Search has changed more in the past 18 months than in the previous five years combined. AI overviews now answer many queries directly in the results page, zero-click searches are accelerating, and the old playbook of “write 2,000 words and build links” is producing diminishing returns for most businesses.
This doesn’t mean SEO is dead. It means the strategy has to change.
What Still Works
Local SEO remains one of the highest-ROI channels for service businesses. Google Business Profile optimization, local citations, and geo-targeted content still drive significant traffic and calls for businesses with a defined service area. AI overviews rarely displace local intent searches.

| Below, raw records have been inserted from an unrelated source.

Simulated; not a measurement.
{"formula": "C15H15N5O4", "space_group": "P-1", "property": "Bader charges", "method": {"name": "r²SCAN+rVV10, with Bader's analysis of the density", "program": "our DFT code", "known_error": "In our tests on over 100 crystals, our DFT code's and VASP's mean charges of an element differed by 0.01 e in the median, and by about 0.3 e at most, in perchlorates, where our DFT code's match a calculation with all the electrons."}, "notes": ["Sites are numbered by element in the order of the structure's list, and are given only where an element's atoms differ by 0.05 e or more.", "A Bader charge is not an oxidation state: in a salt it's usually smaller, and in an alloy it also counts how the atoms share the space.", "Our own script averages the atoms' charges, and gives any maximum of the density on a bond between two like atoms of a non-metal or metalloid to those atoms."], "caution": "The crystal's structure or ground state is in some doubt; see the notes after the results.", "values": {"mean_charges_e": {"C": 0.27, "H": 0.1, "O": -0.83, "N": -0.44}, "charges_of_unlike_sites_e": {"C1": 0.42, "C2": -0.02, "C3": 0.56, "C4": -0.03, "C5": -0.02, "C6": -0.04, "C7": 0.44, "C8": 0.45, "C9": 0.57, "C10": 1.42, "C11": -0.02, "C12": 0.4, "C13": -0.03, "C14": -0.02, "C15": -0.04, "H1": 0.05, "H2": 0.08, "H3": 0.05, "H4": 0.05, "H5": 0.07, "H6": 0.1, "H7": 0.04, "H8": 0.06, "H9": 0.53, "H10": 0.09, "H11": 0.06, "H12": 0.05, "H13": 0.08, "H14": 0.1, "H15": 0.07, "O1": -1.16, "O2": -1.15, "O3": -0.51, "O4": -0.51, "N1": -0.59, "N2": -0.56, "N3": -0.75, "N4": 0.36, "N5": -0.64}, "mean_basin_volumes_Å3": {"C": 9.6, "H": 5.7, "O": 15.1, "N": 11.6}}, "structure": {"cell": {"a": 6.948, "b": 10.84, "c": 11.213, "alpha": 118.82, "beta": 88.94, "gamma": 107.31}, "sites": [["C", "2i", 0.0598, 0.2782, 0.504], ["C", "2i", 0.2241, 0.7178, 0.1218], ["C", "2i", 0.2241, 0.85, 0.129], ["C", "2i", 0.2297, 0.5981, 0.997], ["C", "2i", 0.2342, 0.6079, 0.8772], ["C", "2i", 0.2366, 0.7385, 0.883], ["C", "2i", 0.2323, 0.8614, 0.0082], ["C", "2i", 0.2094, 0.9595, 0.3674], ["C", "2i", 0.23, 0.414, 0.3967], ["C", "2i", 0.2541, 0.1377, 0.9287], ["C", "2i", 0.2849, 0.5498, 0.5194], ["C", "2i", 0.2871, 0.4112, 0.2743], ["C", "2i", 0.3882, 0.6816, 0.5203], ["C", "2i", 0.3885, 0.5438, 0.2758], ["C", "2i", 0.4368, 0.6787, 0.3981], ["H", "2i", 0.0159, 0.6395, 0.4412], ["H", "2i", 0.0493, 0.8328, 0.5338], ["H", "2i", 0.0729, 0.8698, 0.3553], ["H", "2i", 0.19, 0.2982, 0.5719], ["H", "2i", 0.2172, 0.707, 0.2128], ["H", "2i", 0.2275, 0.4951, 0.9916], ["H", "2i", 0.2363, 0.5121, 0.7808], ["H", "2i", 0.2033, 0.0655, 0.4491], ["H", "2i", 0.2169, 0.1758, 0.1598], ["H", "2i", 0.2383, 0.7506, 0.7925], ["H", "2i", 0.2469, 0.5521, 0.6141], ["H", "2i", 0.3461, 0.9407, 0.3914], ["H", "2i", 0.4285, 0.7869, 0.6166], ["H", "2i", 0.4335, 0.5393, 0.1813], ["H", "2i", 0.5172, 0.7804, 0.397], ["O", "2i", 0.1236, 0.2811, 0.3834], ["O", "2i", 0.2158, 0.9703, 0.2454], ["O", "2i", 0.247, 0.2548, 0.8035], ["O", "2i", 0.2972, 0.0414, 0.6996], ["N", "2i", 0.2288, 0.9948, 0.0218], ["N", "2i", 0.2521, 0.0052, 0.9128], ["N", "2i", 0.2449, 0.2728, 0.1556], ["N", "2i", 0.2672, 0.1452, 0.8024], ["N", "2i", 0.2614, 0.2653, 0.0369]], "relaxed_in": "r²SCAN+rVV10", "starting_structure": "a measured one from the Crystallography Open Database"}, "ground_state": {"method": "r²SCAN+rVV10", "program": "our DFT code", "energy_above_hull_meV_per_atom": 390, "magnetic_order": "none"}, "notes_on_the_results": {"notes": ["The remaining notes are on the crystal's structure and ground state.", "Its volume ends 5% smaller than in the measured structure from which it began. The calculation leaves out thermal and zero-point expansion.", "In our tests on crystals of molecules, so narrow a gap in r²SCAN+rVV10 was typically 25 to 40% narrower than HSE06's, which may itself be too narrow."]}, "run_times": {"this_property": ["Our DFT code, r²SCAN+rVV10 single point with Bader charges (78 atoms, 72 k-points): 93 s on 16 vCPUs (Intel Xeon)."]}}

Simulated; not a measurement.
{"formula": "Bi14O20(SO4)", "space_group": "Cm", "property": "orbital make-up of the electronic states", "method": {"name": "r²SCAN, with Löwdin's projections of the states", "program": "our DFT code", "known_error": "In our tests on 61 crystals, our DFT code and VASP agreed within 0.05 eV on a centre and 1 point on a share nine times in ten, but another choice of orbitals often changes a share by 10 to 60% of itself, and typically moves a centre by 0.1 eV, or by 0.3 for an early metal's d and 0.7 for a metal's p."}, "notes": ["Our DFT code projects the states on free atoms' orbitals, made orthogonal by Löwdin's method, and our own script averages over energy, so counts and shares are approximate.", "A shell's centre is the mean energy of the middle 80% of its filled states, over all its element's atoms, and its marks are the means around their 10% and 90% points. Its count includes its share of the bonds, so a formally empty shell has one too.", "What a shell has below the lowest energy that is counted, as in the 2s bands of N, O and F, is left out, so its count can be short.", "Energies are from the valence-band top, and states are counted down to −12 eV, or −17 for Bi 6s. A shell may have gaps between its marks, so its centre is a mean and needn't be a level. Weight in a distant band can pull a mark far out, and the centre too.", "The shares of the highest filled and the lowest empty state are means over any states that are degenerate with them. Those within 0.3 eV can differ, since a flatter band nearby can outweigh that state.", "The rest of the states lies in shells that aren't named, such as most elements' outer s, or in no orbital, as between the atoms.", "These states are calculated without spin–orbit coupling, which would split Bi 6p.", "The remaining notes are on the crystal's structure and ground state.", "With spin–orbit coupling a gap in r²SCAN is usually too narrow, so it needn't be nearer the real one than the gap without."], "caution": "The crystal's structure or ground state is in some doubt; see the notes after the results.", "values": {"filled_shells": {"Bi 6s": {"electrons_per_atom": 1.7, "centre_eV": -7.94, "lower_mark_eV": -9.9, "upper_mark_eV": -0.7}, "Bi 6p": {"electrons_per_atom": 1.4, "centre_eV": -3.16, "lower_mark_eV": -4.9, "upper_mark_eV": -0.8}, "S 3p": {"electrons_per_atom": 1.2, "centre_eV": -6.34, "lower_mark_eV": -6.7, "upper_mark_eV": -4.3}, "O 2p": {"electrons_per_atom": 5.0, "centre_eV": -2.3, "lower_mark_eV": -5.8, "upper_mark_eV": -0.5}}, "shares_within_0.3_eV_of_the_valence_band_top_percent": {"O 2p": 74, "Bi 6s": 14, "Bi 6p": 10, "the rest": 2}, "shares_within_0.3_eV_of_the_conduction_band_bottom_percent": {"Bi 6p": 70, "O 2p": 10, "Bi 6s": 3, "the rest": 17}, "shares_of_the_highest_filled_state_percent": {"O 2p": 74, "Bi 6s": 15, "Bi 6p": 10, "the rest": 2}, "shares_of_the_lowest_empty_state_percent": {"Bi 6p": 74, "O 2p": 5, "Bi 6s": 1, "the rest": 20}}, "structure": {"cell": {"a": 12.327, "b": 17.25, "c": 8.71, "beta": 134.94}, "sites": [["Bi", "2a", 0, 0, 0], ["Bi", "2a", 0.1094, 0, 0.682], ["Bi", "2a", 0.3404, 0, 0.5667], ["Bi", "2a", 0.7677, 0, 0.106], ["Bi", "4b", 0.0534, 0.1566, 0.3427], ["Bi", "4b", 0.1584, 0.3317, 0.7384], ["Bi", "4b", 0.2538, 0.169, 0.14], ["Bi", "4b", 0.3504, 0.3288, 0.5257], ["Bi", "4b", 0.4469, 0.1702, 0.9328], ["S", "2a", 0.5144, 0, 0.3302], ["O", "2a", 0.3479, 0, 0.1238], ["O", "2a", 0.5294, 0, 0.5165], ["O", "4b", 0.0499, 0.3778, 0.8315], ["O", "4b", 0.0508, 0.1225, 0.8353], ["O", "4b", 0.088, 0.4295, 0.3417], ["O", "4b", 0.1309, 0.2449, 0.1596], ["O", "4b", 0.176, 0.0773, 0.2791], ["O", "4b", 0.2311, 0.0787, 0.6422], ["O", "4b", 0.304, 0.2434, 0.6623], ["O", "4b", 0.2991, 0.2556, 0.0043], ["O", "4b", 0.3718, 0.423, 0.0338], ["O", "4b", 0.427, 0.4219, 0.3909], ["O", "4b", 0.4803, 0.256, 0.5119]], "relaxed_in": "r²SCAN", "starting_structure": "a calculated one from the Materials Project"}, "ground_state": {"method": "r²SCAN", "program": "our DFT code", "energy_above_hull_meV_per_atom": 0, "magnetic_order": "none"}, "notes_on_the_results": {"notes": ["The remaining notes are on the crystal's structure and ground state.", "The ground state's band edges weren't searched for again with spin–orbit coupling, so its gap with that may be too wide.", "Without spin–orbit coupling, a wide gap in r²SCAN of an oxide of Bi is typically within about 10% of the measured edge of absorption."]}, "run_times": {"this_property": ["Our DFT code, r²SCAN single point with density of states (39 atoms, 4×4×4 k-mesh, 7×7×7 k-mesh for the density of states): 3.8 min on 16 vCPUs (AMD EPYC)."]}}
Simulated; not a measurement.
{"series": "Ordered monolayers: R = 11-hydroxyundecyl; bare Mo(110); 3.58 molecules per nm²", "what_changes": "the head", "about": "These values are gathered from the members' own records, and the series may have further members that aren't given here. A pair of members is compared in the methods that have both. The methods disagree on it if two put it in opposite orders, each by more than any stated margin, and it's otherwise too close to tell if one is within that margin. Signs are counted likewise. A percentage is null where the mean size is within the margin. Agreement between methods doesn't show that they're right.", "quantities": [{"quantity": "the energy of the equation, per molecule, in eV", "methods_and_checks": ["Plane-wave PAW DFT in VASP 6.6.1, at 0 K with no vibrations. rev-vdW-DF2 relaxed the structures, and r²SCAN+rVV10, optB88-vdW and BEEF-vdW are single points on those. These calculations missed our marks against measured monolayers, as their changes of work function are off by 65 to 83%, mostly too negative, and their energies are unchecked. A second, harder search of 55 random layers found a packing over 0.1 eV lower for 3 of them, by up to 0.3 eV (16%). It moved their changes of work function, which depend strongly on the packing, by about 0.14 eV (12%) on average, and by up to 1.6 eV."], "members": [{"member": "R–COOH → RCOO* + ½ H₂", "note": "A carboxylate has bent over, and binds through its carbon too, with two single C–O bonds. Its dipole is unlike the upright form's.", "rev-vdW-DF2": -3.34, "r²SCAN+rVV10": -3.52, "optB88-vdW": -3.73, "BEEF-vdW": -2.58}, {"member": "R–PO(OH)₂ → RPO₃H* + ½ H₂", "rev-vdW-DF2": -3.51, "r²SCAN+rVV10": -3.73, "optB88-vdW": -4.0, "BEEF-vdW": -2.9}, {"member": "R–SH → RS* + ½ H₂", "rev-vdW-DF2": -3.5, "r²SCAN+rVV10": -3.67, "optB88-vdW": -3.8, "BEEF-vdW": -3.05}], "agreement": {"margin": 0.1, "all methods": {"on_each_member's_sign": {"agree": 3, "disagree": 0}, "on_each_pair's_order": {"agree": 1, "disagree": 1, "too_close_to_tell": 1}}, "r²SCAN+rVV10 against rev-vdW-DF2": {"on_each_member's_sign": {"agree": 3, "disagree": 0}, "on_each_pair's_order": {"agree": 2, "disagree": 0, "too_close_to_tell": 1}, "mean_difference": -0.19, "mean_absolute_difference_as_percent_of_the_mean_size": 5.5, "mean_absolute_difference_in_changes_between_members_as_percent_of_their_mean_size": 29.4}, "optB88-vdW against rev-vdW-DF2": {"on_each_member's_sign": {"agree": 3, "disagree": 0}, "on_each_pair's_order": {"agree": 1, "disagree": 0, "too_close_to_tell": 2}, "mean_difference": -0.393, "mean_absolute_difference_as_percent_of_the_mean_size": 11.4, "mean_absolute_difference_in_changes_between_members_as_percent_of_their_mean_size": 111.8}, "BEEF-vdW against rev-vdW-DF2": {"on_each_member's_sign": {"agree": 3, "disagree": 0}, "on_each_pair's_order": {"agree": 2, "disagree": 0, "too_close_to_tell": 1}, "mean_difference": 0.607, "mean_absolute_difference_as_percent_of_the_mean_size": 17.6, "mean_absolute_difference_in_changes_between_members_as_percent_of_their_mean_size": 182.4}}}, {"quantity": "the change of work function, in eV", "methods_and_checks": ["Plane-wave PAW DFT in VASP 6.6.1, at 0 K with no vibrations. rev-vdW-DF2 relaxed the structures, and r²SCAN+rVV10, optB88-vdW and BEEF-vdW are single points on those. These calculations missed our marks against measured monolayers, as their changes of work function are off by 65 to 83%, mostly too negative, and their energies are unchecked. A second, harder search of 55 random layers found a packing over 0.1 eV lower for 3 of them, by up to 0.3 eV (16%). It moved their changes of work function, which depend strongly on the packing, by about 0.14 eV (12%) on average, and by up to 1.6 eV."], "members": [{"member": "R–COOH → RCOO* + ½ H₂", "note": "A carboxylate has bent over, and binds through its carbon too, with two single C–O bonds. Its dipole is unlike the upright form's.", "rev-vdW-DF2": -0.79, "r²SCAN+rVV10": -0.87, "optB88-vdW": -0.74, "BEEF-vdW": -0.63}, {"member": "R–PO(OH)₂ → RPO₃H* + ½ H₂", "rev-vdW-DF2": -2.49, "r²SCAN+rVV10": -2.6, "optB88-vdW": -2.46, "BEEF-vdW": -2.34}, {"member": "R–SH → RS* + ½ H₂", "rev-vdW-DF2": -1.37, "r²SCAN+rVV10": -1.43, "optB88-vdW": -1.34, "BEEF-vdW": -1.22}], "agreement": {"margin": 0.3, "all methods": {"on_each_member's_sign": {"agree": 3, "disagree": 0}, "on_each_pair's_order": {"agree": 3, "disagree": 0}}, "r²SCAN+rVV10 against rev-vdW-DF2": {"on_each_member's_sign": {"agree": 3, "disagree": 0}, "on_each_pair's_order": {"agree": 3, "disagree": 0}, "mean_difference": -0.0833, "mean_absolute_difference_as_percent_of_the_mean_size": 5.4, "mean_absolute_difference_in_changes_between_members_as_percent_of_their_mean_size": 2.9}, "optB88-vdW against rev-vdW-DF2": {"on_each_member's_sign": {"agree": 3, "disagree": 0}, "on_each_pair's_order": {"agree": 3, "disagree": 0}, "mean_difference": 0.0367, "mean_absolute_difference_as_percent_of_the_mean_size": 2.4, "mean_absolute_difference_in_changes_between_members_as_percent_of_their_mean_size": 1.2}, "BEEF-vdW against rev-vdW-DF2": {"on_each_member's_sign": {"agree": 3, "disagree": 0}, "on_each_pair's_order": {"agree": 3, "disagree": 0}, "mean_difference": 0.153, "mean_absolute_difference_as_percent_of_the_mean_size": 9.9, "mean_absolute_difference_in_changes_between_members_as_percent_of_their_mean_size": 0.6}}}]}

Brand authority signals — mentions, reviews, and links from genuine industry sources — continue to matter. Google’s quality rater guidelines have always emphasized E-E-A-T (Experience, Expertise, Authority, Trust), and that signal is becoming more important, not less.
What’s Declining
Informational content targeting head terms is getting squeezed. If someone searches “how to fix a leaky faucet,” they’re increasingly getting an AI-generated answer before they ever see your article. High-volume informational keywords are harder to rank for and generating less traffic even when you do rank.
Where the Real Opportunity Is
The businesses winning at SEO right now are those creating content that AI can’t easily replicate: original research, first-person experience, specific case studies, and local expertise. Combine that with technical fundamentals — fast load times, clean site structure, schema markup — and you’re well-positioned for the next few years.